Established Immigrants, Uncommon Residents… Kelp Gulls
Everybody recognises Silver Gulls – noisy, arrogant, pearl-grey and white little seagulls that are common and widespread. They are not restricted to the coast and may occur far inland up rivers, on lakes and swamps, and around garbage tips.There are also two other less familiar gulls resident in Australia, very different from Silver Gulls but difficult to distinguish from one another. Both are large, black and white in colour when full-grown, buoyant and majestic in flight, more or less confined to Tasmania and the southern coast of the mainland between Perth and Newcastle, and usually seen alone in the beaches and bays of Sydney’s east. Pacific Gulls are endemic, while Kelp Gulls are widespread in New Zealand, South Africa, southern South America and the Antarctic region, and are now established immigrants that breed in Australia.
Adult Kelp Gulls are big, black-backed gulls with white tails and small distinctive white patches near their wing tips. They have yellow bills with a small red spot, restricted to the lower part. Adult Pacific Gulls can be readily distinguished from them by their white tails with broad black sub-terminal bands, and wings that are wholly black except for a narrow white trailing edge; the tips of their massive yellow bills appear to have been dipped in scarlet paint. Juvenile and immature birds of both species are brown and develop their immaculate adult plumage over a period of three to four years. Pacific Gulls of all ages always have massive bills and juveniles are generally much darker than Kelp Gulls.

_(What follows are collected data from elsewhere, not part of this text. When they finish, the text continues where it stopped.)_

Relaxed point defects in ScHf5N4 (C2/m)

Each is one defect in a periodic cell, named by the atoms that it adds and removes. Nearby atoms may have rearranged, and its site needn't be the most stable one. Unless it was free, the lattice is the bulk crystal's, which may come from another functional.

Nb in place of one N atom (Hf30N23NbSc6), relaxed in r2SCAN:
60
Lattice="5.2096 -4.8438 6.2962 5.2096 4.8438 6.2962 -3.1993 0 12.6114" pbc="T T T"
Nb 1.519 0 2.24
N 3.12 -1.623 5.585
N 3.12 1.623 5.585
Sc -1.588 0 6.284
N 0.567 0 6.671
Hf 2.729 0 7.043
N 4.715 0 7.794
N 4.759 -3.196 7.872
N 4.759 3.196 7.872
Hf 0.35 -1.618 8.24
Hf 0.35 1.618 8.24
Hf 6.823 0 8.34
Hf 6.781 -2.529 8.596
Hf 6.781 2.529 8.596
Hf 4.036 -1.588 9.377
Hf 4.036 1.588 9.377
Hf -2.065 0 9.517
Hf 1.634 0 10.666
N 3.867 -3.226 10.967
N 3.87 0 10.954
N 3.867 3.226 10.967
Hf 6.054 -3.253 11.441
Hf 6.086 0 11.391
Hf 6.054 3.253 11.441
N 8.334 0 11.883
N 1.452 -1.633 12.241
N 1.452 1.633 12.241
Sc 3.618 -1.613 12.578
Sc 3.618 1.613 12.578
N 5.792 -1.618 12.935
N 5.792 1.618 12.935
Hf 7.946 -1.613 13.353
Hf 7.946 1.613 13.353
Hf 1.201 -3.247 13.721
Hf 1.201 3.247 13.721
Hf 1.16 0 13.766
N 3.381 -3.239 14.191
N 3.362 0 14.176
N 3.381 3.239 14.191
Hf 5.542 0 14.517
Hf 9.275 0 15.687
Hf 3.117 -1.621 15.771
Hf 3.117 1.621 15.771
Hf 0.383 0 16.72
Hf 0.461 -3.245 16.77
Hf 0.461 3.245 16.77
Hf 6.882 -1.616 16.906
Hf 6.882 1.616 16.906
N 2.536 -3.225 17.325
N 2.504 0 17.276
N 2.536 3.225 17.325
Hf 4.545 0 17.974
Hf 4.521 -3.182 18.107
Hf 4.521 3.182 18.107
N 6.685 0 18.511
Sc 2.017 -1.588 18.825
Sc 2.017 1.588 18.825
N 4.167 -1.519 19.429
N 4.167 1.519 19.429
Sc 7.218 0 25.139

Ni in place of one Sc atom (Hf30N24NiSc5), relaxed in r2SCAN:
60
Lattice="5.2096 -4.8438 6.2962 5.2096 4.8438 6.2962 -3.1993 0 12.6114" pbc="T T T"
N 3.092 -1.618 5.632
N 3.103 1.624 5.638
Ni 5.21 -4.09 6.297
N 0.568 -0.003 6.708
Hf 2.76 -3.248 7.138
Hf 2.732 -0.009 7.144
Hf 2.781 3.251 7.134
N 4.777 -0.004 7.878
N 4.762 -3.199 8.007
N 4.748 3.111 7.981
Hf 0.33 -1.634 8.272
Hf 0.323 1.611 8.275
Hf 6.865 -3.267 8.366
Hf 6.888 0.002 8.388
Hf 6.83 3.248 8.371
Hf 4.153 -1.613 9.417
Hf 4.134 1.579 9.427
Hf -2.146 -0.026 9.507
Hf 1.682 -0.012 10.637
N 3.899 -3.242 10.994
N 3.887 -0.018 11.008
N 3.892 3.216 11.001
Hf 6.057 -3.231 11.51
Hf 6.036 -0.009 11.489
Hf 6.049 3.223 11.504
Hf -0.742 1.595 11.773
N 8.283 -0.027 11.915
N 1.432 -1.626 12.199
N 1.427 1.6 12.211
Sc 3.614 -1.629 12.604
Sc 3.614 1.603 12.604
Sc 3.614 4.833 12.604
N 5.796 -1.626 13.008
N 5.801 1.6 12.996
N -1.054 -0.028 13.291
Hf 1.171 -3.231 13.697
Hf 1.192 -0.009 13.718
Hf 1.179 3.223 13.703
N 3.329 -3.242 14.213
N 3.342 -0.018 14.199
N 3.336 3.216 14.207
Hf 5.547 -0.012 14.57
Hf 9.374 -0.026 15.7
Hf 3.075 -1.612 15.79
Hf 3.094 1.579 15.779
Hf 0.362 -3.266 16.84
Hf 0.34 0.002 16.819
Hf 0.398 3.248 16.835
Hf 6.899 -1.634 16.935
Hf 6.906 1.611 16.932
N 2.466 -3.199 17.199
N 2.481 3.111 17.225
N 2.451 -0.004 17.328
Hf 4.496 -0.009 18.062
Hf 4.448 3.251 18.072
N 6.66 -0.003 18.499
Sc 2.014 -1.573 18.909
Sc 2.015 1.637 18.909
N 4.136 -1.618 19.575
N 4.125 1.624 19.569

Ni in place of one Hf atom (Hf29N24NiSc6), relaxed in r2SCAN:
60
Lattice="5.2096 -4.8438 6.2962 5.2096 4.8438 6.2962 -3.1993 0 12.6114" pbc="T T T"
Hf 3.453 -3.181 4.269
Hf 3.453 3.181 4.269
N 3.02 -1.675 5.775
N 3.02 1.675 5.775
Sc 5.185 -1.601 6.276
Sc -1.598 0 6.308
Sc 5.185 1.601 6.276
N 0.585 0 6.754
Hf 2.756 0 7.156
N 4.817 -3.218 7.893
N 4.821 0 7.864
N 4.817 3.218 7.893
Hf 0.254 -1.611 8.311
Hf 0.254 1.611 8.311
Hf 4.304 -1.619 9.427
Hf 4.304 1.619 9.427
Hf -2.298 0 9.492
Hf 1.744 0 10.625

Coastal bays, beaches, reefs and islands are the preferred habitats for Kelp Gulls in Australia. I’ve seen adults and immature birds resting on the rock platform at Clovelly, on the beach at Coogee, and soaring and wheeling over the ocean off the cliffs at Magic Point on Malabar Headland. I’ve never seen adult Pacific Gulls in the Eastern Beaches, but have spotted juveniles in winter when they have always been alone and not too hard to identify, appearing very dark brown, particularly on the head, with obvious massive dark bills.

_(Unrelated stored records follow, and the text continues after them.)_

Relaxed structures: Fe2PtNi

In Fe2PtNi, every Pt atom was replaced by Mn or Co. Each began in the structure of Fe2PtNi, and the atoms and the lattice relaxed within its symmetry.

Fe2CoNi (P2/m), spin-polarized, relaxed in PBE (VASP):
{"group": "P2/m", "cell": {"a": 4.384, "b": 2.496, "c": 4.417, "beta": 110.41}, "sites": [["Co", "1e", 0.5, 0.5, 0], ["Fe", "1a", 0, 0, 0], ["Fe", "1f", 0, 0.5, 0.5], ["Ni", "1g", 0.5, 0, 0.5]]}

Fe2MnNi (P2/m), held on the lattice of Fe2PtNi, spin-polarized, relaxed in PBE (VASP):
{"group": "P2/m", "cell": {"a": 4.467, "b": 2.663, "c": 4.526, "beta": 108.42}, "sites": [["Fe", "1a", 0, 0, 0], ["Fe", "1e", 0.5, 0.5, 0], ["Mn", "1f", 0, 0.5, 0.5], ["Ni", "1g", 0.5, 0, 0.5]]}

Kelp Gulls are largely carnivorous, opportunistic predators and scavengers. Their diet varies between seasons and localities depending on availability, and includes crustaceans, molluscs and fish, alive or dead. In New Zealand they have been seen dropping shellfish on to rocks or sealed roads to crack them open, and they will accompany whales and Leopard Seals, scavenging on disturbed invertebrates, scraps and offal.
Kelp Gulls have increased their range and abundance in New Zealand and a similar pattern has occurred in Australia since one was first reported in January 1938, with first breeding reported in 1958, both in NSW. Earlier arrivals may have been overlooked as a museum specimen collected in Western Australia in 1924 was misidentified as a Pacific Gull and the mistake was not picked up until 1964. There was rapid expansion in range and numbers in the last half of the twentieth century and Kelp Gulls are now even more likely to be recorded, with no apparent change in distribution over the last thirty years. They appear to be successful and thriving in their chosen localities in Australia.